Azure for Private and Public Clouds
Microsoft recently announced it would be taking its Azure public
cloud computing platform private, a move this IT Jungle report suggests would appeal to many more masses than it would have gotten through a public-only cloud. According to the article, the only problem with the Azure cloud is that you have to run your code outside of your firewall and on Microsoft's own infrastructure. Not very many midrange and enterprise customers are going to go for that for security as well as for sanity and employment reasons.
Microsoft is taking its Azure cloud computing platform private.

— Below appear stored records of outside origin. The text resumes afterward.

First-principles data

compound & space group & case & functional & remark & result & experiment \\
\hline
Al3P2As & P3m1, No. 156 & - & DFT-LDA & - & hole eff. mass (directional harmonic avg.) 0.309 m_e; Hill-averaged shear modulus GH 45.20 GPa; Hill-averaged Young's modulus 115.2 GPa; C11 154.3 GPa; C12 55.20 GPa & - \\
BiMn2VO7 & Cm & +2% biaxial strain in the (001) plane & DFT (PBE) & doubtful & hole eff. mass (directional harmonic avg.) 1.425 m_e & - \\
InGa3Se4 & P3m1 & - & PBE+D3(BJ) & - & hole eff. mass (directional harmonic avg.) 0.171 m_e & - \\
SnCd2GeO6 & R3, No. 146 & - & revPBE & - & hole eff. mass (directional harmonic avg.) 2.064 m_e & - \\
Zr2HfO6 & P-3m1, No. 164 & - & rSCAN & - & hole eff. mass (directional harmonic avg.) 0.716 m_e & - \\
ordered AlAs0.5Sb0.5 & R3m, No. 160 & - & DFT (PBE) & - & hole eff. mass (directional harmonic avg.) 0.182 m_e; Hill-averaged shear modulus GH 33.03 GPa; Hill-averaged Young's modulus 82.83 GPa; C11 104.6 GPa; C12 33.30 GPa & - \\
LiCuIn2Te4 & I-4 & +3% biaxial strain in the (001) plane & optB88-vdW & - & hole eff. mass (directional harmonic avg.) 0.205 m_e & - \\
MoSSe & - & sheet, uniaxial strain εyy = -0.8%, y in-plane and ⊥ shortest lattice vector & GFN1-xTB (tight binding) & - & hole eff. mass (directional harmonic avg.) 1.490 m_e; E_strain 0.490 meV per atom; uniaxial membrane stress (negative in compression) -0.632 N/m & - \\
ordered Hf0.25Zr0.75O2 & C2/c, No. 15 & - & DFT (PBEsol) & doubtful & hole eff. mass (directional harmonic avg.) 1.676 m_e & - \\
ordered Hf0.5Zr0.5S2 & P3m1, No. 156 & - & LDA+SOC & - & hole eff. mass (directional harmonic avg.) 0.789 m_e & - \\
TlMoCs2F6 & Fm-3m, No. 225 & - & PW91 & doubtful & hole eff. mass (directional harmonic avg.) 8.697 m_e & - \\
W3MoS8 & Pmm2 & -0.5% biaxial strain in the (010) plane & PBE+D3(BJ) & - & hole eff. mass (directional harmonic avg.) 0.682 m_e; E_strain 0.914 meV per atom; average in-plane stress (tensile positive) -1.518 GPa & - \\
InYSc4N6 & Pm, No. 6 & - & r2SCAN meta-GGA & - & hole eff. mass (directional harmonic avg.) 0.458 m_e & - \\
MnCdSe2 & Pm, No. 6 & biaxially strained by +2% in the (100) plane & DFT-LDA & doubtful & hole eff. mass (directional harmonic avg.) 0.358 m_e & - \\
ordered GeS0.5Se0.5 & Pmn21, No. 31 & - & DFT (PBE) & - & hole eff. mass (directional harmonic avg.) 0.361 m_e & - \\
Ge2SiN4 & Cc, No. 9 & biaxially strained by +3% in the (100) plane & DFT-LDA & doubtful & hole eff. mass (directional harmonic avg.) 1.317 m_e & - \\
Ag2CuClBr2 & P3m1 & - & DFT (PBE) & doubtful: the gap is so narrow that the bands may be inverted & hole eff. mass (directional harmonic avg.) 1.116 m_e & - \\
Al5NP3As & Imm2 & - & r²SCAN+D3(BJ) & doubtful & hole eff. mass (directional harmonic avg.) 0.378 m_e & - \\
Sc2InGaO6 & P-3m1 & +1.6% biaxial strain in the (0001) plane, other dimensions held & DFT (PBEsol) & - & hole eff. mass (directional harmonic avg.) 0.638 m_e; E_strain 8.324 meV per atom; average in-plane stress (tensile positive) 6.832 GPa & - \\
BiSbGa2Te6 & - & sheet & DFT-LDA & - & hole eff. mass (directional harmonic avg.) 0.666 m_e & - \\
K2NiF4-type ZrSr2O4 & - & -1.6% uniaxial strain parallel to [001] & GLLB-SC & doubtful & hole eff. mass (directional harmonic avg.) 1.849 m_e & - \\
Sn2AgIrHf2 & R3m, No. 160 & +0.8% uniaxial strain parallel to [1-100] & SCAN & - & hole eff. mass (directional harmonic avg.) 0.381 m_e & - \\
ZnTe & - & biaxially strained by +2.4% in the (001) plane & r2SCAN meta-GGA & - & hole eff. mass (directional harmonic avg.) 0.222 m_e; E_strain 6.667 meV per atom; average in-plane stress (tensile positive) 1.538 GPa & unstrained ZnTe (zincblende, F-43m): hole mass = 0.6 m_e \\
ZnMg2O3 & Immm, No. 71 & biaxially strained by +4.5% in the (001) plane & GLLB-SC & doubtful & hole eff. mass (directional harmonic avg.) 2.978 m_e & - \\
MgSiN2 & R3m, No. 160 & constrained to the MgGeN2 lattice & PBE+D3(BJ) & doubtful & hole eff. mass (directional harmonic avg.) 0.791 m_e & - \\
ScAl3O6 & R3 & - & DFT (PBEsol) & doubtful & hole eff. mass (directional harmonic avg.) 1.020 m_e & - \\
KLaTi2O6 & Pmm2 & on the lattice of KLaHf2O6 & DFT (PBE) & doubtful & hole eff. mass (directional harmonic avg.) 1.571 m_e & - \\
Ti2La2O7 & Cmc21, No. 36 & - & DFT (PBEsol) & doubtful & hole eff. mass (directional harmonic avg.) 3.879 m_e & - \\
MgCdZn3S5 & R3m & - & PBE+D4 & - & hole eff. mass (directional harmonic avg.) 0.548 m_e & - \\
Cd6S5Se & P3m1, No. 156 & - & r2SCAN meta-GGA & - & hole eff. mass (directional harmonic avg.) 0.450 m_e & - \\
In2Pb3O5F2 & I4/mmm, No. 139 & - & DFT (PBE) & - & hole eff. mass (directional harmonic avg.) 0.797 m_e & - \\
Al3PAsSb & Cm, No. 8 & - & DFT (PBEsol) & doubtful & hole eff. mass (directional harmonic avg.) 0.406 m_e & - \\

"In the case of Azure, the cloud has three components: compute service, storage services, and a fabric controller that pools hardware resources--in this instance, X64-based servers, their memory and disks, external disk storage, and networking to lash it all together. That controller does load balancing, fault tolerance clustering, disaster recovery, and data replication for workloads--the kinds of things people do today with a hodge-podge of different software. At the moment, Microsoft has implemented SQL database services, SharePoint collaboration services, AppFabric Internet services, and Dynamics CRM services atop the Azure public cloud, which runs in a data center in Quincy, Washington, as well as one in the suburb of Chicago. But you can also create your own .NET applications and throw them out onto Azure, too. Which is the whole point. The genius of this platform-as-a-service cloud is that it masks all the underlying complexity of having a modern, distributed, virtualized, metered, and flexible infrastructure stack. It is truly Windows for Dummies, and to the point that you don't know--and don't care--that it is Windows at all. Microsoft claims to have 10,000 companies running on Azure already."